Nearly two years into President Obama’s second term, a do-nothing Republican Congress is focusing on its next project: the 2014 midterm elections. But that effort might be complicated by increasing pressure from the party’s base to turn Congress’ energy to impeaching President Obama. The impeachment call, which has existed on the right-wing fringe since the start of Obama’s presidency, has picked up steam in recent weeks as it has been endorsed by right-wing media figures, activists and elected officials.
This has put Republican congressional leaders in a tricky spot as they attempt to placate their base without alienating moderate voters. When House Majority Whip Steve Scalise appeared on Fox News Sunday this week, he continually dodged the question. Ted Cruz similarly batted away a question about impeachment, calling it politically unfeasible. Right-wing leaders including Pat Buchanan and Tom DeLay have urged caution in the impeachment campaign, although DeLay said he would personally “love to impeach him.” Likewise, Karl Rove has warned that when it comes to impeachment, “the politics of it are all wrong.”

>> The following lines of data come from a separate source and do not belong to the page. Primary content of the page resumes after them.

With DFT-PBE, we obtain for c-boron monoarsenide(1 1 0) surface (film 20.4 angstroms in thickness) an electron affinity of 4.75 eV.
With WC, we obtain for orthorhombic AgLiF₂(1 0 0) surface (Pmn2₁, orthorhombic) (film 9.4 angstroms in thickness) an electron affinity of 4.89 eV.
With DFT (r2SCAN), we obtain for a two-dimensional (2D) nanosheet of α-molybdic oxide (1L) an electron affinity of 6.90 eV. As measured, MoO3 (Pnma) has an electron affinity of 6.4 eV.
Calculations on wurtzite magnesium selenide(112̄0) surface (P6₃mc, hexagonal) (film 10.6 angstroms in thickness) with DFT (r2SCAN) yield an electron affinity of 3.02 eV.
With DFT-PBEsol, we obtain for the (1 0 0) facet of orthorhombic silver orthothiophosphate (Ag₃PS₄) (Pmn2₁, orthorhombic) (film 3.8 angstroms in thickness) an electron affinity of 3.49 eV.
Calculations on the (1 0 0) facet of stishovite (silicon(IV) oxide) (P4₂/mnm, tetragonal) (film 12.7 angstroms in thickness) with r2SCAN+D3(BJ) yield an electron affinity of 3.69 eV. Experimentally, SiO2 (phase not stated) has an electron affinity of 0.9 eV.
With DFT (LDA), we obtain for a two-dimensional (2D) nanosheet of α-germanium(II) selenide (Pnma, orthorhombic) (1L) an electron affinity of 3.56 eV. As measured, GeSe (Pnma) has an electron affinity of 4.27 eV (ionisation energy less the band gap).
Calculations on the (100) surface of α-PbO2 (Pbcn) (10.1 Å film) with DFT-PBE yield an electron affinity of 7.59 eV.
Calculations on a two-dimensional (2D) nanosheet of rhombohedral ZnSnSe₂ (R3m, rhombohedral) (2-layer-thick film) with hybrid DFT (HSE06) (remark: doubtful) yield an electron affinity of 5.63 eV.
Calculations on a two-dimensional (2D) nanosheet of rhombohedral GeBi₂Te₄ (R3̄m, rhombohedral) (1L) with DFT (LDA) yield an electron affinity of 4.47 eV.
With DFT-PBEsol, we obtain for trigonal ordered ScIn₀.₅Ga₀.₅O₃(101̄0) surface (P3̄m1, trigonal) (film 11.7 angstroms in thickness) an electron affinity of 3.40 eV.
Calculations on orthorhombic ordered Sn₀.₅Ge₀.₅N(0 1 0) surface (Ima2, orthorhombic) (film 7.7 angstroms in thickness) with DFT-PBEsol yield an electron affinity of 3.50 eV.
Calculations on a (110) surface slab of gallium mononitride (GaN) (ca. 11 Å thick, outermost gallium exchanged for boron) with PBE+D4 yield an electron affinity of 4.88 eV.
Calculations on hexagonal ordered Sn₀.₅Si₀.₅C(112̄0) surface (P6₃mc, hexagonal) (film 5.0 angstroms in thickness) with DFT-PBE yield an electron affinity of 4.54 eV.
With HSE06@PBE, we obtain for rhombohedral ordered Si₀.₅Ge₀.₅(112̄0) surface (R3̄m, rhombohedral) (H-terminated 5.9 Å slab) an electron affinity of 2.96 eV.
With HSE06@PBE, we obtain for the (110) surface of zinc-blende CdSe (F-43m) (8.6 Å film) an electron affinity of 4.10 eV. Measurements on CdSe (P63mc) find an electron affinity of 4.95 eV (approximate value).
With DFT (LDA), we obtain for a two-dimensional (2D) nanosheet of monoclinic molybdenum sulfoselenide (MoSeS) (C2/m, monoclinic) (2-layer-thick film) an electron affinity of 4.16 eV.
Calculations on rhombohedral ordered Mg₀.₅Zn₀.₅Te(112̄0) surface (R3m, rhombohedral) (film 4.4 angstroms in thickness) with PBEsol+D3 yield an electron affinity of 2.68 eV.
With rSCAN, we obtain for the (11-20) surface of Al2PAs (R3m) (11.8 Å film) an electron affinity of 4.45 eV.
With PBE0@PBE, we obtain for a two-dimensional (2D) nanosheet of antimony(III) iodide (SbI₃) an electron affinity of 3.52 eV.
Calculations on CsCl-type rubidium chloride(1 1 0) surface (film 16.5 angstroms in thickness) with PBEsol+D3 yield an electron affinity of 0.40 eV. As measured, RbCl (Fm-3m) has an electron affinity of 0.5 eV (film, photoelectric yield with synchrotron radiation).
Calculations on rhombohedral SnPbSeTe(112̄0) surface (R3m, rhombohedral) (film 8.9 angstroms in thickness) with DFT-PBE yield an electron affinity of 3.80 eV.
With DFT-PBEsol, we obtain for monoclinic Al₃PAsSb(0 1 0) surface (Cm, monoclinic) (film 6.1 angstroms in thickness) an electron affinity of 5.15 eV.
With LAK, we obtain for orthorhombic VNbO₅(1 0 0) surface (Pmn2₁, orthorhombic) (film 3.7 angstroms in thickness) an electron affinity of 4.60 eV.
With HSE06@PBE, we obtain for a two-dimensional (2D) nanosheet of trigonal ordered InSe₀.₅S₀.₅ (P3m1, trigonal) (2-layer-thick film) an electron affinity of 4.25 eV.
With PBE0@PBE, we obtain for a sheet of InTe (R3m) (3 layers) (remark: doubtful) an electron affinity of 3.69 eV.
With optB88-vdW, we obtain for monoclinic SiGe₂N₄(0 1 0) surface (P2₁/m, monoclinic) (film 7.6 angstroms in thickness) an electron affinity of 5.04 eV.
Calculations on tetragonal ordered Sn₀.₅Ge₀.₅O₂(0 0 1) surface (I4₁/a, tetragonal) (film 8.2 angstroms in thickness) with PBEsol+D3 yield an electron affinity of 6.76 eV.
With DFT (r2SCAN), we obtain for rhombohedral SnMgSTe(112̄0) surface (R3m, rhombohedral) (film 14.2 angstroms in thickness) an electron affinity of 3.45 eV.
With DFT-PBE, we obtain for trigonal Cd₂SrSb₂(112̄0) surface (P3̄m1, trigonal) (film 9.6 angstroms in thickness) an electron affinity of 3.35 eV.
With HSE06@PBE, we obtain for a (101̄0) surface slab of zinc(II) sulfide (ZnS) (slab thickness of about 10 Å) an electron affinity of 3.49 eV.
Calculations on β-tritin tetranitride(0001) surface (P6₃/m, hexagonal) (film 3.5 angstroms in thickness) with DFT-PBE yield an electron affinity of 4.91 eV.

But it might be too late for Republicans to backtrack on a steady buildup of rhetoric questioning the president’s legitimacy, love of country, and authority to govern, which has led to increasing calls for impeachment from right-wing lawmakers, activists and media personalities… although nobody can quite agree on what the impeachment should be for.
In a radio interview last week, Rep. Michele Bachmann said that she believed the president has “committed impeachable offenses” but that first “the American people have to agree with and be behind and call for the president’s impeachment.”
This month, Rep. Lou Barletta of Pennsylvania said that there are “probably” the votes in the House to impeach the president for “absolutely ignoring the Constitution, and ignoring the laws, and ignoring the checks and balances.”